Panel Paper: Do Birds of a Feather Tweet Together? A Network Analysis of U.S. Federal Research Agencies' Twitter Feeds

Saturday, November 8, 2014 : 8:50 AM
Estancia (Convention Center)

*Names in bold indicate Presenter

Shawn Janzen, American University
The Open Government Directive of 2009 led to a major change in how federal agencies communicate with the public.  The memorandum advised federal executives to enhance the level of transparency, accountability, and collaboration using a number of strategies and tools.  Many agencies implemented social media engagement as a response.   Several studies have examined the effectiveness, frequency, and content of this new wave of government-to-public communication and found that execution and degree of engagement varied widely across federal agencies.  Cross-agency exchanges on social media are expected to enhance the potential public reach of an agency by orders of magnitude in addition to the indirect benefits of informal collaboration.  Moreover, the interdisciplinary systems of federal agencies networked through social media are expected to compound research and development impacts that address complex policy challenges. However, there is little research that attempts to investigate whether agencies are cross-communicating via social media, and if so, to what degree.

This study contributes to the literature by offering a first look into intra-government federal use of social media in the context of cross-agency communication.  Using Twitter as the communication platform, the first objective is to discern who-follows-whom patterns that exist across agencies.  The study will specifically focus on federal agencies that conduct and disseminate research.  The second objective investigates the posting and sharing of other agencies’ posts, known as tweets and retweets, to determine levels of influence and potential for collaboration, taking into consideration an agency’s overall research mission and organizational characteristics (such as size).  Understanding how agencies leverage Twitter to foster knowledge sharing through intra-government retweets motivates this research.  

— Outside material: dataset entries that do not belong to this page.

When AsGa₂InSb₂ (Imm2, No. 44) is calculated with GGA-PBE (remark: doubtful: it includes the strain energy of another functional's geometry), the formation energy is -0.15 eV per atom. When PdFePt3Ni3 (P-4m2) is calculated with MACE-MPA-0 (machine-learned potential), the formation energy is -0.12 eV per atom. When ordered InAs₀.₅P₀.₅ (P4̄m2, No. 115) is calculated with SevenNet-l3i5 (machine-learned potential), the formation energy is -0.24 eV per atom. When B₂MgO₆Zr (R3̄, No. 148) is calculated with r2SCAN meta-GGA (remark: doubtful: it includes the strain energy of another functional's geometry), the formation energy is -3.08 eV per atom. We ran MACE-MPA-0 (machine-learned potential) on FePd₆Pt (P4/mmm, No. 123) and found that its formation energy is -0.08 eV per atom. As measured, CaSi2 (R-3m) has a formation enthalpy of -151 kJ/mol, or -0.5217 eV/atom. When CaSi₂ (Fm3̄m, No. 225) is calculated with r2SCAN meta-GGA, the formation energy is 0.55 eV per atom. We ran PET-OMAD-S (machine-learned potential) on GeSb₂SnTe₅ (R3m, No. 160) (remark: doubtful: it includes the strain energy of another functional's geometry) and found that its formation energy is -0.14 eV per atom. We ran GGA-PBE on InNd₂Ni₂ (P4/mbm, No. 127) and found that its formation energy is -0.44 eV per atom. We ran PET-OMat-S (machine-learned potential) on Pd2NiSi6 (P-3m1) (remark: doubtful: it relaxed to a cell whose proportions differ from the given one's by over 8%) and found that its formation energy is -0.25 eV per atom. When BaCaO₆Ti₂ (Pmm2, No. 25) is calculated with GGA-PBEsol, the formation energy is -3.21 eV per atom. When PbCu2S2 (I4/mmm) is calculated with r2SCAN meta-GGA, the formation energy is -0.35 eV per atom. When LuMn₂Sb₂ (P3̄m1, No. 164) is calculated with PET-OMat-S (machine-learned potential), the formation energy is -0.18 eV per atom. When B₂C₂CuLi (Imm2, No. 44) is calculated with GGA-PBE (remark: doubtful: it includes the strain energy of another functional's geometry), the formation energy is -0.09 eV per atom. When Ga5Al3N8 (P3m1) is calculated with PET-OMat-S (machine-learned potential), the formation energy is -0.87 eV per atom. We ran GGA-PBEsol on BrClIKPb (Pmmm, No. 47) and found that its formation energy is -1.26 eV per atom. When Al₅AsNP₃ (Imm2, No. 44) is calculated with PET-OMat-S (machine-learned potential), the formation energy is -0.60 eV per atom. We ran PET-OMat-S (machine-learned potential) on AlAsIn₄N₄ (Imm2, No. 44) and found that its formation energy is -0.14 eV per atom. We ran PET-OMat-S (machine-learned potential) on FeMnNiPt (Cmmm, No. 65) and found that its formation energy is -0.14 eV per atom. When Be₄NaO₇V (P6₃mc, No. 186) is calculated with PBE+U, the formation energy is -2.77 eV per atom. We ran rSCAN on Hf₄S₅Se₂Te (Cm, No. 8) (remark: doubtful: it includes the strain energy of another functional's geometry) and found that its formation energy is -1.63 eV per atom. When CaCu₅ (P6/mmm, No. 191) is calculated with r2SCAN meta-GGA, the formation energy is -0.11 eV per atom. We ran PET-OMat-S (machine-learned potential) on HfN₂V (P4/mmm, No. 123) (remark: not the ground state) and found that its formation energy is -1.38 eV per atom. When ordered Mg₀.₂₅Zn₀.₇₅O (P3m1, No. 156) is calculated with GGA-PBEsol, the formation energy is -1.77 eV per atom. We ran PBE+D3(BJ) on GaInSeTe (R3m, No. 160) and found that its formation energy is -0.39 eV per atom. When C₆Nb₂Si₃Ta (P3m1, No. 156) is calculated with GGA-PBEsol, the formation energy is -0.01 eV per atom. When ordered Ta₀.₅Nb₀.₅N (P6̄, No. 174) is calculated with LAK (remark: doubtful: it includes the strain energy of another functional's geometry), the formation energy is -1.27 eV per atom. We ran GGA-PBEsol on VRu2NiSi4 (Pm) and found that its formation energy is -0.53 eV per atom. We ran r2SCAN meta-GGA on SnTe₆TiW (Cm, No. 8) (remark: doubtful: it includes the strain energy of another functional's geometry) and found that its formation energy is -0.28 eV per atom. When Co₆Ge₂Si (P6̄, No. 174) is calculated with GGA-PBEsol, the formation energy is -0.22 eV per atom. We ran PW91 on Hf6CoNi3Si6 (Cm) (remark: doubtful: it includes the strain energy of another functional's geometry) and found that its formation energy is -0.84 eV per atom. We ran GGA-PBEsol on Al₂C₂Hf₃Ti (P6̄m2, No. 187) and found that its formation energy is -0.73 eV per atom. We ran WC on Bi₂O₆RuSc (R3, No. 146) (remark: doubtful: it includes the strain energy of another functional's geometry) and found that its formation energy is -1.67 eV per atom.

Calculated properties

Holes in arsenopyrite-type FeAsSe was studied in r2SCAN + spin-orbit coupling (remark: The undoped crystal's own electrons and holes change the coefficient by 10 μV/K or more up to 10¹⁹ per cm³ at 600 K and up to 10²⁰ at 900 K, and the second set's often at heavier doping and lower temperature too. Those values, of which some even have their sign reversed, hang on the gap, and on giving electrons and holes the same relaxation time. r2SCAN usually makes a gap too narrow), where its Seebeck coefficient at 600 K (doping 1e+18 per cm³) equals 82 μV/K, its Seebeck coefficient at 600 K (doping 1e+19 per cm³) equals 489 μV/K, its Seebeck coefficient at 600 K (doping 1e+20 per cm³) equals 383 μV/K and its Seebeck coefficient at 600 K (doping 1e+21 per cm³) equals 198 μV/K.
Within r2SCAN + spin-orbit coupling, electron transport in BaGaAlO4 (C2) is found to have a Seebeck coefficient at 600 K (doping 1e+18 per cm³) of -475 μV/K, a Seebeck coefficient at 600 K (doping 1e+19 per cm³) of -280 μV/K and a Seebeck coefficient at 600 K (doping 1e+20 per cm³) of -111 μV/K.
Holes in Cu2CdGeTe2S2 (C2) was studied in r2SCAN + spin-orbit coupling (remark: The undoped crystal's own electrons and holes change the coefficient by 10 μV/K or more up to 10¹⁸ per cm³ at 600 K and up to 10¹⁹ at 900 K, and the second set's often at heavier doping and lower temperature too. Those values, of which some even have their sign reversed, hang on the gap, and on giving electrons and holes the same relaxation time. r2SCAN usually makes a gap too narrow. HSE06 gives these bands a gap of 0.97 eV), where its Seebeck coefficient at 600 K (doping 1e+18 per cm³) equals 203 μV/K, its Seebeck coefficient at 600 K (doping 1e+19 per cm³) equals 393 μV/K, its Seebeck coefficient at 600 K (doping 1e+20 per cm³) equals 230 μV/K and its Seebeck coefficient at 600 K (doping 1e+21 per cm³) equals 118 μV/K.
Within r2SCAN + spin-orbit coupling, holes in Ba2Cu2ThS5 (C2/m) (remark: The undoped crystal's own electrons and holes change the coefficient by 10 μV/K or more up to 10¹⁸ per cm³ at 900 K, and the second set's often at heavier doping and lower temperature too. Those values hang on the gap, and on giving electrons and holes the same relaxation time. r2SCAN usually makes a gap too narrow. HSE06 gives these bands a gap of 1.72 eV) is found to have a Seebeck coefficient at 600 K (doping 1e+18 per cm³) of 692 μV/K, a Seebeck coefficient at 600 K (doping 1e+19 per cm³) of 494 μV/K, a Seebeck coefficient at 600 K (doping 1e+20 per cm³) of 302 μV/K and a Seebeck coefficient at 600 K (doping 1e+21 per cm³) of 133 μV/K.
Holes in BaVO3Cl (Pnma) was studied in r2SCAN + spin-orbit coupling, where its Seebeck coefficient at 600 K (doping 1e+18 per cm³) equals 755 μV/K, its Seebeck coefficient at 600 K (doping 1e+19 per cm³) equals 557 μV/K, its Seebeck coefficient at 600 K (doping 1e+20 per cm³) equals 358 μV/K and its Seebeck coefficient at 600 K (doping 1e+21 per cm³) equals 155 μV/K.
Within HSE06 + spin-orbit coupling, electron transport in zirconyl fluoride (Pca21) is found to have a Seebeck coefficient at 600 K (doping 1e+18 per cm³) of -820 μV/K, a Seebeck coefficient at 600 K (doping 1e+19 per cm³) of -621 μV/K, a Seebeck coefficient at 600 K (doping 1e+20 per cm³) of -423 μV/K and a Seebeck coefficient at 600 K (doping 1e+21 per cm³) of -225 μV/K.
Holes in MgHgSi2As4 (I-4) was studied in HSE06 + spin-orbit coupling, where its Seebeck coefficient at 600 K (doping 1e+18 per cm³) equals 622 μV/K, its Seebeck coefficient at 600 K (doping 1e+19 per cm³) equals 428 μV/K, its Seebeck coefficient at 600 K (doping 1e+20 per cm³) equals 255 μV/K and its Seebeck coefficient at 600 K (doping 1e+21 per cm³) equals 120 μV/K.
Within HSE06 + spin-orbit coupling, holes in Na5ReO6 (C2/m) (remark: The holes are so heavy that they may hop rather than move in bands, which the calculation assumes) is found to have a Seebeck coefficient at 600 K (doping 1e+18 per cm³) of 915 μV/K, a Seebeck coefficient at 600 K (doping 1e+19 per cm³) of 717 μV/K, a Seebeck coefficient at 600 K (doping 1e+20 per cm³) of 518 μV/K and a Seebeck coefficient at 600 K (doping 1e+21 per cm³) of 319 μV/K.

This study uses a combination of primary and secondary data.  Focusing on Twitter feeds of 110 federal research-based departments, agencies, and affiliates, I collected 113,746 tweets with meta-data posted from January 2013 to March 2014.  These cross-sectional data were supplemented with publicly available agency characteristics.  Exponential random graph models are used to investigate intra-government federal followership and the propensity to form network ties.  Network autoregressive outcome models are used to assess the propensity to retweet within and across federal institutions. 

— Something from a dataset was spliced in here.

Computed values

MACE-MPA-0 (machine-learned potential) predicts that the (10-10) surface of RhCo in P6<sub>3</sub>/mmc (slab thickness = 6.8 Å) has a surface energy per unit area of 1.95 J m-2. PBE predicts that substitutional As on the Se site in Pb<sub>2</sub>SeTe in R-3m (1 out of 7) has a computed largest energy gap near the Fermi level of 0.368 eV and a computed E<sub>LUMO</sub> − E<sub>HOMO</sub> of 0.000 eV. Experiment gives undoped PbSe0.5Te0.5 (alloy, Fm-3m) a band gap of 0.3 eV (300 K, optical gap). PBEsol predicts that a neutral vacancy on the H sublattice in Li<sub>2</sub>PtH<sub>4</sub> in I4/mmm (28 atoms per supercell, pure elements as reference) has a defect formation enthalpy ΔH<sub>f</sub> of 1.55 eV. r²SCAN gives In2PN in P-4m2 a B<sub>0</sub> of 94 GPa. BLYP+D3(BJ) gives neutral F at an interstitial site in SiSe<sub>2</sub> (silicon(IV) selenide) in Ibam (36 atoms per supercell) (remark: doubtful) a net magnetic moment of the simulation cell (spin only) of 0.000 μB and a highest spin magnetic moment among all atomic sites of 0.000 μB. PBE predicts that IrSn in P-3m1 has a DOS near E<sub>F</sub> (about ±0.4 eV) of 0.467 states/eV per atom. HSE06@PBE gives the (10-10) surface of wurtzite aluminum monophosphide in P6<sub>3</sub>mc (slab thickness = 13.5 Å) an E<sub>vac</sub> − E<sub>CBM</sub> of 3.63 eV. r²SCAN predicts that SiGe in P6<sub>3</sub>mc has a formation energy from the elements of 0.02 eV per atom. r²SCAN+D3(BJ) predicts that substitutional As on the S site (next to 3 Mo) in TiMoS<sub>2</sub>Se<sub>2</sub> in P3m1 (As doping level: 25%) has a unit-cell edge length a of 3.342 Å, a unit cell dimension c of 12.37 Å, an average bond length at the dopant site (3 nearest neighbors) of 2.513 Å and a volume change per atom of 0.838 %. PBE+D3(BJ) gives an ultrathin sheet of WMoS<sub>4</sub> in C2/m (thickness 1 layer) an energy of cleavage of 0.54 J m-2. r²SCAN gives Hf2ZrTiN4 in C2/m a unit-cell edge length a of 10.49 Å, a b-axis lattice constant of 3.174 Å, a unit cell dimension c of 5.496 Å, a mass density of 10.17 g/cm3, a mean NN distance of 2.209 Å and an angle β between the conventional lattice vectors a and c of 99.96 degrees. r²SCAN predicts that Sc<sub>4</sub>InN<sub>5</sub> in C2/m has a directional harmonic mean hole mass ⟨1/m<sub>h</sub>*⟩⁻¹ of 0.530 m_e. PBE predicts that SnSi<sub>3</sub> in P-4m2 has a computed largest energy gap near the Fermi level of 0.211 eV and a computed E<sub>LUMO</sub> − E<sub>HOMO</sub> of 0.211 eV. PET-OMat-S (machine-learned potential) gives WHfS<sub>4</sub> in Pmma (remark: doubtful: it includes the strain energy of another functional's geometry) a formation energy from the elements of -0.98 eV per atom. vdW-DF-C09 predicts that a sheet of Mo2SeTe3 in Pmn21 (1 layer) has an energy of cleavage of 0.47 J m-2. PET-OMat-S (machine-learned potential) gives neutral N at an interstitial site in elemental silicon-II (32 atoms per supercell, pure elements as reference) a defect formation enthalpy ΔH<sub>f</sub> of 0.14 eV. mBJ gives substitutional Sb on the Te site in altaite (lead monotelluride) (1 out of 16) a computed largest energy gap near the Fermi level of 0.872 eV and a computed E<sub>LUMO</sub> − E<sub>HOMO</sub> of 0.000 eV. In the lab, undoped PbTe (rock salt, Fm-3m) shows a band gap of 0.19 eV (4 K, earlier experiment). MACE-MPA-0 (machine-learned potential) gives Si3GeO8 in P-4m2 (remark: doubtful: the cell and its end members may not have kept one structure) a mixing energy relative to SiO<sub>2</sub> and GeO<sub>2</sub> in the Fd-3m structure of 5.188 meV/atom. TPSS predicts that a neutral Ti vacancy in TiZrCN in R3m (28-atom cell, from the pure elements) (remark: doubtful: it includes the strain energy of another functional's geometry) has a defect formation enthalpy ΔH<sub>f</sub> of 6.08 eV. PET-OMat-S (machine-learned potential) gives In3Ga2Al3N8 in Cm a formation energy from the elements of -0.58 eV per atom. MACE-MPA-0 (machine-learned potential) gives substitutional O on the N site (next to 6 Sc) in Sc<sub>2</sub>InN<sub>3</sub> in P-3m1 (1 out of 12) a substitution energy E<sub>sub</sub> of -2.82 eV. PBE predicts that a sheet of In4Ga4Se5S3 has a mean NN distance of 2.481 Å, a thickness between the outermost atoms of 5.266 Å, a unit-cell edge length a of 3.855 Å, a b-axis lattice constant of 13.44 Å, an average distance between In and its 4 nearest neighbours of 2.639 Å and an average distance between Ga and its 4 nearest neighbours of 2.497 Å. PBEsol predicts that the (010) surface of TaVO5 in P21/m (3.7 Å film) has a surface energy per unit area of 0.52 J m-2. PBE predicts that substitutional Sb on the Sn site in CdSnTe<sub>3</sub> in R3m (1 out of 7) has a unit-cell edge length a of 4.388 Å, a unit cell dimension c of 27.81 Å, an average bond length at the dopant site (6 nearest neighbors) of 3.122 Å and a volume change per atom of 0.096 %.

The findings of this study offer three-fold benefits.  First, it contributes to the literature on government-to-public communication and knowledge management theory to practice, while assessing the efficacy of social media for transparency, and accountability under the Open Government Directive.  Second, it applies empirical network analysis techniques in a novel way to research relationships within subsections of government, providing evidence of collaboration in new ways.  Third, it presents new perspectives on how technology policies through social media may address government as a communicator of the research it generates.